One way Christians can pursue racial reconciliation is by acknowledging that we all are born into this world as racists , since Adam is our Daddy! We all have racist attitudes and tendencies toward different kinds of otherness, or maybe even toward those within our own ethno-racial/otherness group. For example, I know middle-class, educated African-Americans who don’t like poor or uneducated African-Americans. In my view, this is racism! Thus, all Christians must intentionally strive to fight against the attitudes, tendencies, and preferences that arise in our hearts by confessing them to the Lord as sin and by looking intentionally for ways to live out the gospel of racial reconciliation in both church and society. We can do this by responsibly associating with all different types of “others” in the name of Jesus, for the sake of the Gospel. Just as Christians must fight against lust, pride, greed, and other lusts of the flesh, so also we must intentionally fight against racism and for racial reconciliation.

To clarify, my proposal is not a spiritualized version of Affirmative Action.  Instead, I am proposing a Gospel-centered, God-centered, Christ-exalting, and Spirit-filled fight for racial reconciliation that is motivated by love and service to one another in Christ and that is grounded in the Gospel of the crucified, resurrected, and glorified Christ, who died to accomplish racial reconciliation for ethno-racial/otherness groups. By God’s grace, may he move in the hearts of my fellow African-American brothers and sisters to champion, preach, and live out a Gospel-centered vision for racial reconciliation; and may all Christian churches, from the confederate South to the remotest tribe in Africa, believe, love, live, preach, and pursue Gospel-centered racial reconciliation in both church and society.

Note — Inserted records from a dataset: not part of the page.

Surrogate-model predictions

ML-estimated r²SCAN+rVV10 gives F-43m SiC(100) on Fm-3m ZrO2(111) an interfacial work of separation of 3.04 J m-2.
Surrogate-model predictions

## InGaZnO₄ [P2/m], niobium on the gallium site adjacent to aluminum on the zinc site, ordered alloy structure
ML-hybrid DFT (HSE06) results
Eb (Al_{Zn}⁺ + Nb_{Ga}²⁺ ⇌ (Al_{Zn}–Nb_{Ga})³⁺, positive if bound): -0.54 eV

## β-Si₃N₄, beryllium on the silicon site adjacent to aluminum on the silicon site
estimated hybrid DFT (HSE06) results
Eb (Fermi level at the conduction band minimum, positive if bound): -1.29 eV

Machine-learning estimates, not calculations

ML-estimated r2SCAN+rVV10 run on cubic RuGe(100)/trirutile ZnSb₂O₆(100) stack finished: work of separation W_sep = 1.8 J m-2
ML-estimated r2SCAN+rVV10 run on tetragonal VNi₃(112)/orthorhombic ZrPtGe(001) stack finished: work of separation W_sep = 3.9 J m-2
ML-estimated r2SCAN+rVV10 run on FeB-type ZrGe(010)/hexagonal Mg(0001) stack finished: work of separation W_sep = 1.7 J m-2
ML-estimated r2SCAN+rVV10 run on cubic MgPd(111)/cubic ZnSe(111)A stack (remark: this method failed a lab check: work of separation) finished: work of separation W_sep = 1.3 J m-2
ML-estimated r2SCAN+rVV10 run on trigonal Li₂ZrF₆(101̄1)/monoclinic Y₂GeO₅(201̄) stack finished: work of separation W_sep = 1.3 J m-2
ML-estimated r2SCAN+rVV10 run on Fd-3m LiGa(100) on P3121 IrGe4(10-11) finished: work of separation W_sep = 1.7 J m-2
ML-estimated r2SCAN+rVV10 run on I-42m Ag2BaGeS4(100) on P21/c GeS2(001) finished: work of separation W_sep = 0.2 J m-2
ML-estimated r2SCAN+rVV10 run on Fm-3m Co2MnSi(110) on Fm-3m NbN(100) finished: work of separation W_sep = 2.7 J m-2
ML-estimated r2SCAN+rVV10 run on tetragonal PdHg(101)/orthorhombic CrB(021) stack finished: work of separation W_sep = 3.1 J m-2
ML-estimated r2SCAN+rVV10 run on orthorhombic IrGe(001)/bcc Na(110) stack finished: work of separation W_sep = 1.6 J m-2
ML-estimated r2SCAN+rVV10 run on cubic Rb₂PtCl₆(110)/orthorhombic Sr₂Ta₂O₇(010) stack finished: work of separation W_sep = 0.2 J m-2
ML-estimated r2SCAN+rVV10 run on P6/mmm AlB2(10-11) on P-3m1 Ge2Sb2Te5(0001) (remark: this method failed a lab check: work of separation) finished: work of separation W_sep = 0.4 J m-2
ML-estimated r2SCAN+rVV10 run on tetragonal PdHg(101)/zircon-type HfSiO₄(110) stack (remark: this method failed a lab check: work of separation) finished: work of separation W_sep = 0.5 J m-2
ML-estimated r2SCAN+rVV10 run on cubic DyH₂(111)/tetragonal Nb₅Te₄(110) stack finished: work of separation W_sep = 1.2 J m-2
ML-estimated r2SCAN+rVV10 run on fcc Au(111)/hexagonal NdGa₂(0001) stack finished: work of separation W_sep = 2.8 J m-2
ML-estimated r2SCAN+rVV10 run on monoclinic Ti₈Se₃(201̄)/hexagonal PtSn(101̄0) stack finished: work of separation W_sep = 3.4 J m-2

README: all listed values are machine-learned estimates of what the stated method would give and should not be cited as calculations or measurements. Some random noise has been added.

Note that the ML-predicted HSE06 hybrid DFT complex binding energy (neutral defects, positive means attraction) for interstitial Al adjacent to vanadium in an interstitial position in θ-Al2O3 (C2/m) is -0.3 eV.
The ML-predicted HSE06 hybrid DFT value of the binding energy Eb (> 0 is attractive) for neutral pair from neutral constituents for the Li–Sb complex (Li_i–Sb_As) in zinc-blende AlAs is 0.7 eV.
Applied to a Mo–Se defect pair (Mo_i–Se_O) in beta-gallium oxide, ML-predicted HSE06 hybrid DFT gives the binding energy (positive if they attract) (between neutral defects) as about -0.7 eV.
For Au on Mg's site next to interstitial Cr in MgO (Fm-3m), the pairing energy (positive if bound) for neutral pair from neutral constituents expected from ML-predicted HSE06 hybrid DFT is 6.1 eV.
This section concerns a complex of lithium in an interstitial position and a vacant scandium site in C-type scandium oxide, whose binding energy Eb (neutral pair from neutral constituents, positive = bound) in ML-predicted HSE06 hybrid DFT is 6.3 eV.
We report the ML-predicted HSE06 hybrid DFT Eb (positive if bound) for neutral pair from neutral constituents for a complex of Be at the Hf position and the Zn interstitial in zircon-type hafnium orthosilicate as about 8.7 eV.
Here the E_bind for neutral pair from neutral constituents (positive = bound) for ruthenium on the aluminum site paired with antimony on the oxygen site (RuAl–SbO) in corundum (alumina) is given by ML-predicted HSE06 hybrid DFT as about 1.8 eV.
Note on C on As's site next to interstitial Mn in zinc-blende AlAs (F-43m): Eb (neutral pair from neutral constituents, positive means attraction) with ML-predicted HSE06 hybrid DFT is 1.6 eV.
The binding energy (neutral pair from neutral constituents, positive means attraction) obtained with ML-predicted HSE06 hybrid DFT for Ag on Ce's site next to Sb on O's site in fluorite CeO2 is about 4.36 eV.
Estimated binding energy (positive if they attract) (between neutral defects) for Sr on C's site next to interstitial Au in C (Fd-3m) (ML-predicted HSE06 hybrid DFT): 2.4 eV.
Evaluating the complex binding energy for neutral defects (positive = bound) for the Ge–Ba complex (GeSn–BaSn) in α-SnO (P4/nmm) with ML-predicted HSE06 hybrid DFT gives 0.4 eV.

Rough figures, taken from calculations and perturbed at random

fluorite-type calcium fluoride [Fm-3m, No. 225], Pt_i migration, charge state 0
functional: approximate r²SCAN
migration barrier (in all three dimensions): 1.41 eV

germanium-I, (S_Ge + S_Ge) complex
functional: approximate HSE06
binding energy (positive if they attract) (between neutral defects): 1.13 eV

diamond cubic silicon [Fd-3m, No. 227], (Pt_Si + Na_i) complex
functional: approximate HSE06
transition level below conduction band (+2/+1): 1.22 eV

rutile stannic oxide [P42/mnm, No. 136], (Nb_Sn + V_O) complex
functional: approximate HSE06
remark: at or just beyond a band edge in HSE06
transition level above valence band (+1/0): 3.19 eV

α-quartz silicon dioxide [P3221, No. 154], (B_Si + F_O) complex
functional: approximate HSE06
remark: B_Si–F_O(-2) has rearranged away from the named sites
binding energy (positive if they attract) (B_Si(-1) + F_O(-1) → B_Si–F_O(-2)): -1.2 eV

zinc-blende gallium(III) arsenide, (B_Ga + Si_Ga) complex
functional: approximate HSE06
binding energy (positive if they attract) (Fermi level at the valence band's top): -0.07 eV

hexagonal La2O3 [P-3m1], Al on La's site next to N on O's site
functional: approximate HSE06
remark: the host may rearrange around Al_La–N_O(+7); Al_La–N_O(+7) may not be converged; Al_La–N_O(+5) may not be converged
transition level above valence band (+7/+5): 0.52 eV

monoclinic ZrO2 [P21/c], Ga on Zr's site next to N on O's site
functional: approximate HSE06
binding energy (positive if they attract) (between neutral defects): 2.61 eV

β-gallia [C2/m, No. 12], Ni_i migration, charge state +2, unpaired electrons: 2
functional: approximate r²SCAN
migration barrier (along [0 1 0]): 0.4 eV

monoclinic hafnium dioxide [P21/c, No. 14], (In_Hf + H_i) complex
functional: approximate HSE06
binding energy (positive if they attract) (In_Hf(-1) + H_i(+1) → In_Hf–H_i(0)): -0.02 eV

wurtzite AlN [P63mc], Be on Al's site next to Sc on Al's site
functional: approximate HSE06
transition level above valence band (+1/0): 0.27 eV

α-aluminium oxide, (Ga_Al + Ga_Al) complex
functional: approximate HSE06
binding energy (positive if they attract) (between neutral defects): -0.76 eV

bulk 2H-molybdenum(IV) sulfide [P63/mmc, No. 194], Br_i migration, charge state +1
functional: approximate r²SCAN
remark: The test that the top is a first-order saddle didn't settle
migration barrier (within the (0 0 1) plane): 0.47 eV

3C-silicon carbide [F-43m, No. 216], diffusion of the Te_Si-V_Si complex, charge state +1, unpaired electrons: 1
functional: approximate HSE06
migration barrier (in all three dimensions): 5.95 eV

tetragonal HfSiO4 (hafnium orthosilicate) [I41/amd, No. 141], (N_O + Si_Hf) complex
functional: approximate HSE06
transition level above valence band (+3/+1): 2.14 eV

cubic diamond (carbon), P_C
functional: approximate HSE06
transition level above valence band (+1/0): 5.11 eV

Estimated by a model fitted to DFT

Calculations on interstitial Co next to interstitial F in monoclinic HfO2 (P21/c) with ML-estimated hybrid DFT (HSE06) (remark: shallow levels aren't counted) yield a double acceptor level (−1/−2) above Ev of 5.23 eV.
About these data: all values are estimated by a machine-learned model of the named method and are neither calculated nor measured. Some random noise has been added.

Question: For Be occupying one Si site at the junction of V₃Ge (relaxed from COD 1538974) and silicon(100) (remark: an idealized interface), what is the dopant segregation energy in ML-estimated DFT (r2SCAN)? Answer: -1.96 eV.
Using ML-estimated DFT (r2SCAN), we find that the segregation energy for substitutional Zn on the Si site at the interface of silicon(111) with an overlayer of V₃Ge (remark: an idealized interface) is -1.9 eV.
Our ML-estimated DFT (r2SCAN) estimate of the energy of segregation (dopant at the optimal interface site minus dopant in the semiconductor) for C on the Si sublattice at the tantalum hemicarbide (relaxed from COD 8101059)/silicon(100) interface (remark: an idealized interface) is -0.3 eV.
The ML-estimated DFT (r2SCAN) interfacial segregation energy for S at a site normally held by Si at the ScRu (relaxed from COD 1523180)/silicon(111) interface (remark: an idealized interface) is about -2.43 eV.
Within ML-estimated DFT (r2SCAN), the segregation energy per dopant atom for As on the Si sublattice where YGa₆ meets silicon(100) (remark: an idealized interface) comes to -0.86 eV.
In the case of one Nb atom in an interstitial position at the junction of Mo₃Ge and germanium(111) (remark: an idealized interface), the interface segregation energy (referenced to the dopant inside the semiconductor, negative if the best interface site attracts it) from ML-estimated DFT (r2SCAN) is -2.5 eV.

Calculated results with some random noise added

Crystal, System, Method, Result
wurtzite GaN, Fe_Ga-V_N pair, approximate HSE06, pair binding energy (Fe_Ga(0) + v_N(+3) → Fe_Ga–v_N(+3)) -0.12 eV
silicon, zinc substituting for silicon next to a chromium atom at an interstitial site, approximate HSE06, energy released by the reaction Zn_Si(-2) + Cr_i(+1) → Zn_Si–Cr_i(-1) 1.41 eV
polar orthorhombic HfO2, C on O's site next to N on O's site, approximate HSE06, charge-conserving binding energy for C_O(0) + N_O(-1) → C_O–N_O(-1) 0.95 eV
These calculated values have been blurred a little, so none is exact.

The approximate DFT-r2SCAN data give the 3D migration barrier for diffusion of interstitial potassium in germanium (q = +1) as about 1.16 eV.
For the W_sep for the half-Heusler HoNiSb(110)/cubic Cu₃TaS₄(110) interface, the approximate r2SCAN+rVV10 value is about 1.38 J m-2.
Turning to the BiOCl/ZnPS₃ vdW heterojunction, the approximate r2SCAN+rVV10 with HSE06 band edges conduction band offset ΔEc (positive if lower in ZnPS₃) amounts to -1.3 eV.
The value we adopt for the approximate dielectric-dependent hybrid + SOC conduction band offset ΔEc (positive if lower in Ca₀.₅Pb₀.₅TiO₃) of the interface of Ca₀.₅Pb₀.₅TiO₃ with KTa₀.₇₅Nb₀.₂₅O₃, pseudomorphic on Ca₀.₅Pb₀.₅TiO₃(001) (remark: this method failed a lab check: barrier for electrons) is -0.32 eV.
Result for Ti migration by the interstitial mechanism in SiC (P63mc, 4H, charge +2, unpaired electrons: 2), approximate DFT-r2SCAN level, upper limit on E_mig for 3D diffusion: 4.26 eV.
This section concerns diffusion of interstitial palladium in alumina (C2/m, θ-phase, q = +2), whose Em along [0 1 0] in approximate DFT-r2SCAN is 1.30 eV.
For the yttrium–nitrogen complex (YHf–NO) in hafnium silicate (I4₁/amd) (remark: the host may rearrange around N_O–Y_Hf(+1)), approximate DFT-HSE06 gives the donor ionization energy (+/0) as 5.77 eV.
For the BN/InSe vdW heterojunction, approximate r2SCAN+rVV10 with HSE06 band edges gives the conduction band offset ΔEc (positive if lower in InSe) as 3.3 eV.
In the case of the Ca₅Au₂/O-terminated diamond(110) contact (remark: this method failed its lab check), the barrier height ΦBp from approximate r2SCAN with HSE06 band edges is about 3.96 eV.
The predicted valence band offset ΔEv (positive if lower in BiOCl) for the BiOCl/MoSSe vdW heterojunction (remark: this method failed a lab check: barrier for holes), using approximate r2SCAN+rVV10 with HSE06 band edges, is 2.5 eV.
The short answer is that the approximate DFT-r2SCAN interfacial segregation energy relative to bulk Si₀.₇₅Ge₀.₂₅ for In in place of Ge or Si at the interface of Si0.75Ge0.25 on Si(110) (1.19×10¹⁴ per cm²) (remark: the alloy is an ordered stand-in) is -0.02 eV.
Estimated by a model fitted to DFT

Within ML-predicted r2SCAN+rVV10, I4/mmm MoSi2(001) on Fm-3m CoSi2(110) is found to have a work of interfacial separation of 3.02 J/m^2. P63/mcm Ta5N6(0001) on Pnma SnS(100) was studied in ML-predicted r2SCAN+rVV10 (remark: this method failed a lab check: work of separation), where its work of interfacial separation equals 1.99 J/m^2. Ti6O (10-10) [P-31c] on a BeO (10-10) [P63mc] substrate was studied in ML-predicted r2SCAN+rVV10 (remark: this method failed a lab check: work of separation), where its work of interfacial separation equals 1.65 J/m^2. Pt3Si (110) [C2/m] on a Ti3Se4 (10-10) [P63/m] substrate was studied in ML-predicted r2SCAN+rVV10, where its work of interfacial separation equals 2.01 J/m^2. MgCu2 (111) [Fd-3m] on a Rb2O (111) [Fm-3m] substrate was studied in ML-predicted r2SCAN+rVV10 (remark: this method failed a lab check: work of separation), where its work of interfacial separation equals 1.39 J/m^2. Within ML-predicted r2SCAN+rVV10, YScO3 (001) [Pnma] on a KLaTe2 (11-20) [R-3m] substrate is found to have a work of interfacial separation of 0.93 J/m^2. Within ML-predicted r2SCAN+rVV10, Hf2Ge (112) [I4/mcm] on a GeF2 (101) [P212121] substrate (remark: this method failed a lab check: work of separation) is found to have a work of interfacial separation of 3 J/m^2. Within ML-predicted r2SCAN+rVV10, I4/m Zr5Te4(110) on P6/mmm LaCu2(10-10) is found to have a work of interfacial separation of 1.52 J/m^2.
Machine-learning estimates, not calculations

Calculations on Cmce KO(111) on Fm-3m CaF2(111) with estimated r2SCAN+rVV10 yield a work of separation W_sep of 0.3 J/m².
With estimated r2SCAN+rVV10, we obtain for the cubic LaSn3(100)/orthorhombic Ni2Si(001) interface a work of separation W_sep of 2.5 J/m².
With estimated r2SCAN+rVV10, we obtain for the tetragonal TiAl(101)/hexagonal ScB2(0001) interface a work of separation W_sep of 5.6 J/m².
Calculations on the cubic TbHg(111)/hexagonal YCu5(11-21) interface with estimated r2SCAN+rVV10 yield a work of separation W_sep of 2.6 J/m².
Calculations on the orthorhombic HfTe5(021)/rhombohedral InF3(01-12) interface with estimated r2SCAN+rVV10 (remark: this method failed a lab check: work of separation) yield a work of separation W_sep of 0.4 J/m².
With estimated r2SCAN+rVV10, we obtain for Ti(0001) on YVO4(110) (remark: this method failed a lab check: a work of adhesion's change between two substrates) a work of separation W_sep of 2.4 J/m².
With estimated r2SCAN+rVV10, we obtain for the orthorhombic TiSi(110)/cubic Ta3Al2C(100) interface a work of separation W_sep of 3.5 J/m².
Calculations on Pnma MoGe2(101) on I4/mmm Pr2O2Te(101) with estimated r2SCAN+rVV10 (remark: this method failed a lab check: work of separation) yield a work of separation W_sep of 1.1 J/m².
With estimated r2SCAN+rVV10, we obtain for Im-3m Fe(100) on Fm-3m KH(100) (remark: this method failed a lab check: work of separation) a work of separation W_sep of 0.7 J/m².
With estimated r2SCAN+rVV10, we obtain for the zircon-type HfSiO4(101)/tetragonal ScVO4(101) interface a work of separation W_sep of 2.8 J/m².
Calculations on the rhombohedral Y2C(0001)/tetragonal Pd4S(110) interface with estimated r2SCAN+rVV10 yield a work of separation W_sep of 3.7 J/m².
Calculations on P213 RhSi(110) on P63/mcm Zr5Ge3(10-10) with estimated r2SCAN+rVV10 yield a work of separation W_sep of 3.7 J/m².
Calculations on Pa-3 FeS2(100) on Cmcm InPO4(011) with estimated r2SCAN+rVV10 yield a work of separation W_sep of 0.9 J/m².
Calculations on Aem2 Bi2TeO5(100) on Fm-3m NaCl(100) with estimated r2SCAN+rVV10 yield a work of separation W_sep of 0.4 J/m².
Calculations on the defect chalcopyrite ZnIn2Se4(100)/cubic SrTiO3(100) interface with estimated r2SCAN+rVV10 yield a work of separation W_sep of 0.3 J/m².
With estimated r2SCAN+rVV10, we obtain for the monoclinic NbTe2(10-1)/rhombohedral SrSn2As2(0001) interface a work of separation W_sep of 0.3 J/m².
With estimated r2SCAN+rVV10, we obtain for the tetragonal CoSn2(101)/orthorhombic CrB(111) interface a work of separation W_sep of 2.3 J/m².
Calculations on CoAl(110) on Ti2N(111) with estimated r2SCAN+rVV10 (remark: this method has passed no lab check, and failed one on pairs that react) yield a work of separation W_sep of 3.1 J/m².
With estimated r2SCAN+rVV10, we obtain for the hexagonal Pt2Ge(10-10)/t-HfO2(100) interface (remark: this method failed a lab check: work of separation) a work of separation W_sep of 1.2 J/m².
Calculations on the hexagonal HfB2(10-11)/hexagonal TaB2(10-11) interface with estimated r2SCAN+rVV10 yield a work of separation W_sep of 5.5 J/m².
Calculations on the TaN(10-10) [P-6m2]/cubic LaTe(100) interface with estimated r2SCAN+rVV10 yield a work of separation W_sep of 1.8 J/m².
Calculations on the β-MoTe2(001)/tetragonal TiAl(101) interface with estimated r2SCAN+rVV10 yield a work of separation W_sep of 1.1 J/m².
With estimated r2SCAN+rVV10, we obtain for the rhombohedral KYS2(10-14)/cubic CsAu(110) interface a work of separation W_sep of 0.5 J/m².
Calculations on the hexagonal Mg(10-10)/cubic Laves phase ZrW2(111) interface with estimated r2SCAN+rVV10 yield a work of separation W_sep of 3.5 J/m².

Note: every value here is a machine-learned estimate of the named method's result; none was calculated or measured. Some random noise has been added.

Here the Eb for neutral defects (positive = bound) for Be on Si's site next to interstitial Cu in zinc-blende SiGe (F-43m, an ordered alloy) is given by ML-predicted HSE06 as 1.96 eV.
If you need the binding energy Eb (energy cost of separating the pair) for neutral pair from neutral constituents for a Sc atom occupying a Si lattice site paired with a Sn atom occupying a Ge lattice site in zinc blende Si0.5Ge0.5 (ordered alloy phase), ML-predicted HSE06 gives 0.3 eV.
This section concerns Ta on Ge's site next to interstitial Hf in diamond-cubic Ge (Fd-3m), whose binding energy (positive if they attract) (between neutral defects) in ML-predicted HSE06 is about 1.7 eV.
The short answer is that the ML-predicted HSE06 incremental binding energy (separate cluster and interstitial minus the combined complex, all neutral) for a complex of one vacancy and four Al on adjoining lattice sites in diamond-cubic Ge (Fd-3m, cubic) with one titanium atom in an interstitial position attached is about 1.9 eV.
In ML-predicted HSE06, the binding energy of the complex (positive if bound) for neutral pair from neutral constituents associated with interstitial O next to interstitial Ta in diamond cubic Si (Fd-3m) is 0.1 eV.
The binding energy (neutral defects, isolated defects minus complex) obtained with ML-predicted HSE06 for a S–vacancy defect pair ($\mathrm{S_{Ge}}$–$\mathrm{v_{Si}}$) in zinc-blende SiGe (chemically ordered alloy) is 2.3 eV.
What does ML-predicted HSE06 give for the E_bind (neutral pair from neutral constituents, positive means attraction) of a carbon–platinum defect pair (C_Ge–Pt_Si) in zinc-blende Si0.5Ge0.5 (an ordered alloy)? about 0.3 eV.
The ML-predicted HSE06 number for the binding energy of the complex (neutral defects, positive means attraction) of Al on Si's site next to Sb on Ge's site in zinc-blende SiGe (F-43m, an ordered alloy) is 1.8 eV.
Within the ML-predicted HSE06 approximation, the neutral-interstitial binding energy for the N_i defect added to the vacancy-dopant cluster C4V in diamond cubic Si (Fd-3m) takes the value 2.2 eV.

Surrogate-model predictions

ML-predicted r²SCAN+rVV10 run on Sn(101) (I41/amd) covered by Pd2Si(0001) (P-62m) finished: work of interfacial separation = 2.17 J/m2
ML-predicted r²SCAN+rVV10 run on SiO2(001) (I-42d) covered by Ba2ZrS4(001) (I4/mmm) finished: work of interfacial separation = 1.87 J/m2
ML-predicted r²SCAN+rVV10 run on Fm-3m LaTe(100) on I-42d AgAlS2(110) (remark: this method failed a lab check: work of separation) finished: work of interfacial separation = 0.88 J/m2
ML-predicted r²SCAN+rVV10 run on PbI2(0001) (P63mc) covered by CaHBr(001) (P4/nmm) finished: work of interfacial separation = 0.19 J/m2
ML-predicted r²SCAN+rVV10 run on GaSe(0001) (P63/mmc) covered by LaMg3(100) (Fm-3m) (remark: this method failed a lab check: work of separation) finished: work of interfacial separation = 0.6 J/m2
ML-predicted r²SCAN+rVV10 run on Fm-3m Cu(100) on R3m KNO3(11-20) (remark: this method failed a lab check: work of separation) finished: work of interfacial separation = 0.6 J/m2
ML-predicted r²SCAN+rVV10 run on Nb5Se4(100) (I4/m) covered by Cu(100) (Fm-3m) finished: work of interfacial separation = 0.96 J/m2
ML-predicted r²SCAN+rVV10 run on TaSi2(0001) (P6422) covered by ScPt(111) (Pm-3m) finished: work of interfacial separation = 3.6 J/m2
ML-predicted r²SCAN+rVV10 run on Nb3Si2(100) (P4/mbm) covered by Co2MnGa(110) (Fm-3m) finished: work of interfacial separation = 3.95 J/m2
ML-predicted r²SCAN+rVV10 run on Pt(001) on top of α-cristobalite-structured SiO2(001) (remark: this method failed a lab check: a work of adhesion's change between two substrates) finished: work of separation (WoS) = 1.85 J/m2
ML-predicted r²SCAN+rVV10 run on Mg2PN3(100) (Cmc21) covered by Pt(111) (Fm-3m) (remark: this method failed a lab check: work of separation) finished: work of interfacial separation = 1.93 J/m2
ML-predicted r²SCAN+rVV10 run on Fm-3m LaH2(111) on Pnma PtSi(101) finished: work of interfacial separation = 2.46 J/m2
ML-predicted r²SCAN+rVV10 run on ZrSe3(001) (P21/m) covered by LaRh2(111) (Fd-3m) (remark: this method failed a lab check: work of separation) finished: work of interfacial separation = 1.87 J/m2
ML-predicted r²SCAN+rVV10 run on AlInAs2(100) (P-4m2) [zincblende (110)] covered by Nb3Sn(110) (Pm-3n) (remark: this method failed a lab check: work of separation) finished: work of interfacial separation = 2.62 J/m2
ML-predicted r²SCAN+rVV10 run on P6/mmm LaCu2(0001) on P63/mmc Nb2GaC(0001) finished: work of interfacial separation = 3.97 J/m2
ML-predicted r²SCAN+rVV10 run on InSe(0001) (P63/mmc) covered by B(01-12) (R-3m) finished: work of interfacial separation = 1.9 J/m2
ML-predicted r²SCAN+rVV10 run on HfTe2(0001) (P-3m1) covered by CoGe(001) (C2/m) finished: work of interfacial separation = 1.28 J/m2
ML-predicted r²SCAN+rVV10 run on Ca3SnO(110) (Pm-3m) covered by LaH2(110) (Fm-3m) (remark: this method failed a lab check: work of separation) finished: work of interfacial separation = 1.26 J/m2
ML-predicted r²SCAN+rVV10 run on I4/mmm NbPd3(112) on I4/mmm In(001) finished: work of interfacial separation = 2.48 J/m2
ML-predicted r²SCAN+rVV10 run on Te2SO7(010) (Pmn21) covered by Mo(100) (Im-3m) (remark: this method failed a lab check: work of separation) finished: work of interfacial separation = 1.1 J/m2
ML-predicted r²SCAN+rVV10 run on R3c BiFeO3(11-20) on Fm-3m Li2Te(110) finished: work of interfacial separation = 1.02 J/m2
ML-predicted r²SCAN+rVV10 run on Cu2WS4(001) (I-42m) covered by FeRh(100) (Pm-3m) (remark: this method failed a lab check: work of separation) finished: work of interfacial separation = 1.74 J/m2
ML-predicted r²SCAN+rVV10 run on Cmcm NiB(111) on Pm-3m NbIr3(100) finished: work of interfacial separation = 4.68 J/m2
ML-predicted r²SCAN+rVV10 run on HfW2(110) (Fd-3m) covered by Li(110) (Im-3m) finished: work of interfacial separation = 2.3 J/m2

Estimated by a model fitted to DFT

P4/mmm Ba2Nb5O9 (001)/Pnma yttrium fluoride (010) by ML-predicted r²SCAN+rVV10 (remark: this method failed a lab check: work of separation) => work of separation 0.81 J m-2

Estimated by a model fitted to DFT

Task: estimate the ML-predicted r2SCAN+rVV10 result for Nb4O5(101) [P4_2/nmc] on a Zr2Ni(101) [I4/mcm] substrate.
Answer: work of separation per unit area 3.77 J/m²

Task: estimate the ML-predicted r2SCAN+rVV10 result for Li(110) [Im-3m] on a CuInS2(101) [I-42d] substrate (remark: this method failed a lab check: work of separation).
Answer: work of separation per unit area 1.94 J/m²

Q: What does ML-predicted r2SCAN+rVV10 give for Cr5B3(001) [I4/mcm] on a NbIr(100) [P4/mmm] substrate?
A: The work of separation per unit area is 5.47 J/m².

Q: What does ML-predicted r2SCAN+rVV10 give for Ag3PO4(110) [P-43n] on a ScTaO4(010) [P2/c] substrate?
A: The work of separation per unit area is 0.96 J/m².

Task: estimate the ML-predicted r2SCAN+rVV10 result for TaAs(103) [I4_1md] on a Nd2O2Se(0001) [P-3m1] substrate (remark: this method failed a lab check: work of separation).
Answer: work of separation per unit area 1.06 J/m²

Q: What does ML-predicted r2SCAN+rVV10 give for NiTe2(0001) [P-3m1] on a W(110) [Im-3m] substrate?
A: The work of separation per unit area is 2.35 J/m².

Q: What does ML-predicted r2SCAN+rVV10 give for Fm-3m Pd(100) on P213 PdGa(100)?
A: The work of separation per unit area is 3.4 J/m².

Q: What does ML-predicted r2SCAN+rVV10 give for the interface between La(001) and OsO2(110) (remark: this method has passed no lab check, and failed one on pairs that react)?
A: The interface separation energy is 4.59 J/m².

2 thoughts on “The Actual Accomplishment of Racial Reconciliation

  1. george canady

    Those of us who are grateful for any Ideas on how we might join in this effort thank you. I was thinking through Philemon yesterday and how Paul seem to say he could force the issue but that he really wanted action to come from a heart of love for him and a fellow brother. In our context I think we struggle with the idea of special effort on behalf of one ethnicity. I want desperately to search my own heart to make sure I understand the history of the special effort we used to create the separate but equal black church. Perhaps if I can understand the details of that work I can repent of my participation in it; even if observation is my only sin.

  2. William Leonhart

    I agree that racial reconciliation is possible and must be striven after. However, how I define racial reconciliation might be different than how my neighbor defines it. For instance, you write: “To clarify, my proposal is not a spiritualized version of Affirmative Action.” I fully agree! However, I have seen on this website and others a call for an ecclesiastical version of Affirmative Action in order to achieve those authors’ definitions of racial reconciliation. I have argued here and elsewhere that the intentional pastor, if he is preaching the word aright, can work alongside the Holy Spirit to extract the racial tendencies you highlight through the ordinary means of grace (preaching, prayer, the ordinances, etc.). Repentance from racism and growth in the area of impartiality must take place in the hearts of Christians, but so does repentance and growth in many, many other areas. That is why I argue that we use the biblically prescribed methods that we use for all other areas of admonition and discipleship in the church to achieve this same repentance and growth. Thoughts?